> _Instructions for the task_
Nothing in the records may change. Output them all exactly.

> _Material supplied_
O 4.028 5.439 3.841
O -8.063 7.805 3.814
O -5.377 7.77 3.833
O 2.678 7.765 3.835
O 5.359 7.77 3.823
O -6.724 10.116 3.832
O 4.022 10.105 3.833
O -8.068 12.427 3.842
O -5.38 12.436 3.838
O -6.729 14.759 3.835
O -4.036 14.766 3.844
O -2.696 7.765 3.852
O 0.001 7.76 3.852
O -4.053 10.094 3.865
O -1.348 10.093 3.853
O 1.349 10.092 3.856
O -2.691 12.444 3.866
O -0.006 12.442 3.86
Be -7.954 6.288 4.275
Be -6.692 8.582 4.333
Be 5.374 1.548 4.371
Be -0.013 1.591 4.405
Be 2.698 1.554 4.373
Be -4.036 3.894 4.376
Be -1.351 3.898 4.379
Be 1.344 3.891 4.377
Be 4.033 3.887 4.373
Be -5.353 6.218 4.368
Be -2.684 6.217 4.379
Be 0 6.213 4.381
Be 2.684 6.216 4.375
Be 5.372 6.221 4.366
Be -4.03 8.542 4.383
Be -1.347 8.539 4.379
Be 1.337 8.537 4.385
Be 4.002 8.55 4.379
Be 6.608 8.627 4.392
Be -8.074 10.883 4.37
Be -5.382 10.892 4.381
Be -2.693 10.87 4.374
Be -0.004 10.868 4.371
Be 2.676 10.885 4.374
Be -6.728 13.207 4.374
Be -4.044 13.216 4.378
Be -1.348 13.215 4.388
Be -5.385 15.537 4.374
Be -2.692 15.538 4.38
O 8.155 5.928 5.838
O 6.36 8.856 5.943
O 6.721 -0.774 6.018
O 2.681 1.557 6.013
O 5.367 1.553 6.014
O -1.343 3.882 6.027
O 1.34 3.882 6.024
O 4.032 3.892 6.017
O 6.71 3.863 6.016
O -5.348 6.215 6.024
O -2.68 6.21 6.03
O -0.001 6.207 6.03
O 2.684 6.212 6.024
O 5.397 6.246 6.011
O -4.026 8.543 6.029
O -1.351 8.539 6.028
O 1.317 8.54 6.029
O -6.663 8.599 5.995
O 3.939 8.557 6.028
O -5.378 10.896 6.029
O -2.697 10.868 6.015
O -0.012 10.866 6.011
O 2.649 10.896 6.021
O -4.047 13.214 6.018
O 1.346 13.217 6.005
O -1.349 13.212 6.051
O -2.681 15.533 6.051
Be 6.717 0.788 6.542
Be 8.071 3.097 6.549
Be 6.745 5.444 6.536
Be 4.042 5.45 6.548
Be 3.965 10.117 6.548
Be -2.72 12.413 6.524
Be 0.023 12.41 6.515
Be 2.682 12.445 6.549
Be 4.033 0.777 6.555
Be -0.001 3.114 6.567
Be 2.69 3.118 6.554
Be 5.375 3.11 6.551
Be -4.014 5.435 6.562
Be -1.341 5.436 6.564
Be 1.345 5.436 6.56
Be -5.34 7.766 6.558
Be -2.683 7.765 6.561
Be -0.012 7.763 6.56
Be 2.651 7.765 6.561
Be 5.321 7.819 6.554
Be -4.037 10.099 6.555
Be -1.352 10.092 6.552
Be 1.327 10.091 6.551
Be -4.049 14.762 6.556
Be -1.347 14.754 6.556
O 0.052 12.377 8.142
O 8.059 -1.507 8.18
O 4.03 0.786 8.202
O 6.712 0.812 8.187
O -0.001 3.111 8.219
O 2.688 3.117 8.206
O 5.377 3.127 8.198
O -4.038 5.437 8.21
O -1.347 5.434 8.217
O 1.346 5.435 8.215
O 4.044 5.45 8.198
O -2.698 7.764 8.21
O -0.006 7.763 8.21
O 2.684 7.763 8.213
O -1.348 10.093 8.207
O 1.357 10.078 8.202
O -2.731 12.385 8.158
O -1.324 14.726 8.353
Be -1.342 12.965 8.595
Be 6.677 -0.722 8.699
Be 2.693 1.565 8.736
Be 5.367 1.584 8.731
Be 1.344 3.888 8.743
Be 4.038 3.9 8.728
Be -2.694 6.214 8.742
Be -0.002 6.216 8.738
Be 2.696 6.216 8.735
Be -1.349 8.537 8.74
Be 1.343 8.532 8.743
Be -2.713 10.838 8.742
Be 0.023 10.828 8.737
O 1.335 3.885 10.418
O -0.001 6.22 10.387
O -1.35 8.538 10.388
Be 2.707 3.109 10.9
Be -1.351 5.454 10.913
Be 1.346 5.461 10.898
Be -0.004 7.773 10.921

> _Completed task_
O 4.028 5.439 3.841
O -8.063 7.805 3.814
O -5.377 7.77 3.833
O 2.678 7.765 3.835
O 5.359 7.77 3.823
O -6.724 10.116 3.832
O 4.022 10.105 3.833
O -8.068 12.427 3.842
O -5.38 12.436 3.838
O -6.729 14.759 3.835
O -4.036 14.766 3.844
O -2.696 7.765 3.852
O 0.001 7.76 3.852
O -4.053 10.094 3.865
O -1.348 10.093 3.853
O 1.349 10.092 3.856
O -2.691 12.444 3.866
O -0.006 12.442 3.86
Be -7.954 6.288 4.275
Be -6.692 8.582 4.333
Be 5.374 1.548 4.371
Be -0.013 1.591 4.405
Be 2.698 1.554 4.373
Be -4.036 3.894 4.376
Be -1.351 3.898 4.379
Be 1.344 3.891 4.377
Be 4.033 3.887 4.373
Be -5.353 6.218 4.368
Be -2.684 6.217 4.379
Be 0 6.213 4.381
Be 2.684 6.216 4.375
Be 5.372 6.221 4.366
Be -4.03 8.542 4.383
Be -1.347 8.539 4.379
Be 1.337 8.537 4.385
Be 4.002 8.55 4.379
Be 6.608 8.627 4.392
Be -8.074 10.883 4.37
Be -5.382 10.892 4.381
Be -2.693 10.87 4.374
Be -0.004 10.868 4.371
Be 2.676 10.885 4.374
Be -6.728 13.207 4.374
Be -4.044 13.216 4.378
Be -1.348 13.215 4.388
Be -5.385 15.537 4.374
Be -2.692 15.538 4.38
O 8.155 5.928 5.838
O 6.36 8.856 5.943
O 6.721 -0.774 6.018
O 2.681 1.557 6.013
O 5.367 1.553 6.014
O -1.343 3.882 6.027
O 1.34 3.882 6.024
O 4.032 3.892 6.017
O 6.71 3.863 6.016
O -5.348 6.215 6.024
O -2.68 6.21 6.03
O -0.001 6.207 6.03
O 2.684 6.212 6.024
O 5.397 6.246 6.011
O -4.026 8.543 6.029
O -1.351 8.539 6.028
O 1.317 8.54 6.029
O -6.663 8.599 5.995
O 3.939 8.557 6.028
O -5.378 10.896 6.029
O -2.697 10.868 6.015
O -0.012 10.866 6.011
O 2.649 10.896 6.021
O -4.047 13.214 6.018
O 1.346 13.217 6.005
O -1.349 13.212 6.051
O -2.681 15.533 6.051
Be 6.717 0.788 6.542
Be 8.071 3.097 6.549
Be 6.745 5.444 6.536
Be 4.042 5.45 6.548
Be 3.965 10.117 6.548
Be -2.72 12.413 6.524
Be 0.023 12.41 6.515
Be 2.682 12.445 6.549
Be 4.033 0.777 6.555
Be -0.001 3.114 6.567
Be 2.69 3.118 6.554
Be 5.375 3.11 6.551
Be -4.014 5.435 6.562
Be -1.341 5.436 6.564
Be 1.345 5.436 6.56
Be -5.34 7.766 6.558
Be -2.683 7.765 6.561
Be -0.012 7.763 6.56
Be 2.651 7.765 6.561
Be 5.321 7.819 6.554
Be -4.037 10.099 6.555
Be -1.352 10.092 6.552
Be 1.327 10.091 6.551
Be -4.049 14.762 6.556
Be -1.347 14.754 6.556
O 0.052 12.377 8.142
O 8.059 -1.507 8.18
O 4.03 0.786 8.202
O 6.712 0.812 8.187
O -0.001 3.111 8.219
O 2.688 3.117 8.206
O 5.377 3.127 8.198
O -4.038 5.437 8.21
O -1.347 5.434 8.217
O 1.346 5.435 8.215
O 4.044 5.45 8.198
O -2.698 7.764 8.21
O -0.006 7.763 8.21
O 2.684 7.763 8.213
O -1.348 10.093 8.207
O 1.357 10.078 8.202
O -2.731 12.385 8.158
O -1.324 14.726 8.353
Be -1.342 12.965 8.595
Be 6.677 -0.722 8.699
Be 2.693 1.565 8.736
Be 5.367 1.584 8.731
Be 1.344 3.888 8.743
Be 4.038 3.9 8.728
Be -2.694 6.214 8.742
Be -0.002 6.216 8.738
Be 2.696 6.216 8.735
Be -1.349 8.537 8.74
Be 1.343 8.532 8.743
Be -2.713 10.838 8.742
Be 0.023 10.828 8.737
O 1.335 3.885 10.418
O -0.001 6.22 10.387
O -1.35 8.538 10.388
Be 2.707 3.109 10.9
Be -1.351 5.454 10.913
Be 1.346 5.461 10.898
Be -0.004 7.773 10.921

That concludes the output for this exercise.